PARTS OF THE EXERCISE:
**1)** Answer these questions from the C program thread below, marking your answers with the same letters.
(a) What value is assigned to the variable a?
(b) What number is reported as the program's output?
(c) How is the full multiplication more clearly written?
**2)** Does each statement agree with the C program thread below? Give a yes or no and quote the deciding words exactly.
(a) The variable b is set to 6.
(b) The asterisk after the 4 stands for multiplication.
(c) The extract "4*" shows both operands.
-- READING PASSAGE follows --
I have following C program, and I'm not understanding the output of the following program.
#include <stdio.h>
int main()
{
int a,b, *p1, *p2, x,y,z;
a=12;
b=4;
p1=&a;
p2=&b;
x=*p1 * *p2-6;
y=4* - *p2 / *p1+10;
printf("y=%d", y);
return 0;
}
The output of the program is 9. But what is the meaning of 4*?
What is the meaning of 4*
The * there is the multiplication operator. Only one operand, 4, is shown in that extract. The full multiplication is:
4* - *p2
which is more clearly written as
4 * -(*p2)
-- READING PASSAGE concluded --
-- RECORDED INFORMATION follows --
- FeIr₂Al₃ in P4/mmm, tetragonal: AM05 formation energy per atom -0.75 eV per atom
- Cr₂CuN in Pmmn, orthorhombic: DFT-HSE06 (remark: doubtful: it includes the strain energy of another functional's geometry) formation energy per atom 0.51 eV per atom
- Ba₃Au₂Hg₂Sb₄ in P3̄m1, trigonal: DFT-r2SCAN formation energy per atom -0.82 eV per atom
- Ta2SnS4Se2 in P3m1: r2SCAN+D3(BJ) formation energy per atom -0.79 eV per atom
- Ti₃Ni₃PtAs₄ in Cm, monoclinic: DFT-PBEsol formation energy per atom -0.70 eV per atom
- TaCl3Br in C2/m: rVV10 formation energy per atom -1.45 eV per atom
- Al₂B₃P₄As in R3m, rhombohedral: SCAN (remark: doubtful: it includes the strain energy of another functional's geometry) formation energy per atom -0.29 eV per atom
- Ti₂Ta₂CoAl₇ in Imm2, orthorhombic: SOGGA (remark: doubtful: it includes the strain energy of another functional's geometry) formation energy per atom -0.32 eV per atom
- V2Fe in P-3m1: RPA@r2SCAN (remark: doubtful: it includes the strain energy of another functional's geometry) formation energy per atom -0.03 eV per atom
- CrV₂MoN₄ in P3m1, trigonal, P3m1 atomic arrangement with 4% mixed pairs: TPSS (remark: doubtful: it includes the strain energy of another functional's geometry) formation energy per atom -0.83 eV per atom
- MnGe in P6/mmm, hexagonal, ferromagnetic order: DFT-r2SCAN formation energy per atom -0.11 eV per atom
- Ge₅S₆ in C2/m, monoclinic: DFT-PBEsol formation energy per atom -0.27 eV per atom
- ZnPbH6 in R-3m: DFT-r2SCAN formation energy per atom 0.60 eV per atom
- Hf₂V₂SiGe in Cmcm, orthorhombic: MACE-MPA-0 (machine-learned potential) formation energy per atom -0.65 eV per atom
- Zr6Al2PN in C2/m: DFT-r2SCAN formation energy per atom -0.96 eV per atom
- IrRu8 in I4/mmm: AM05 (remark: doubtful: it includes the strain energy of another functional's geometry) formation energy per atom 0.08 eV per atom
-- RECORDED INFORMATION concluded --
EXPECTED RESULTS:
**1)**
(a) 12
(b) 9
(c) `4 * -(*p2)`

**2)**
(a) No: "b=4;"
(b) Yes: "The * there is the multiplication operator."
(c) No: "Only one operand, 4, is shown in that extract."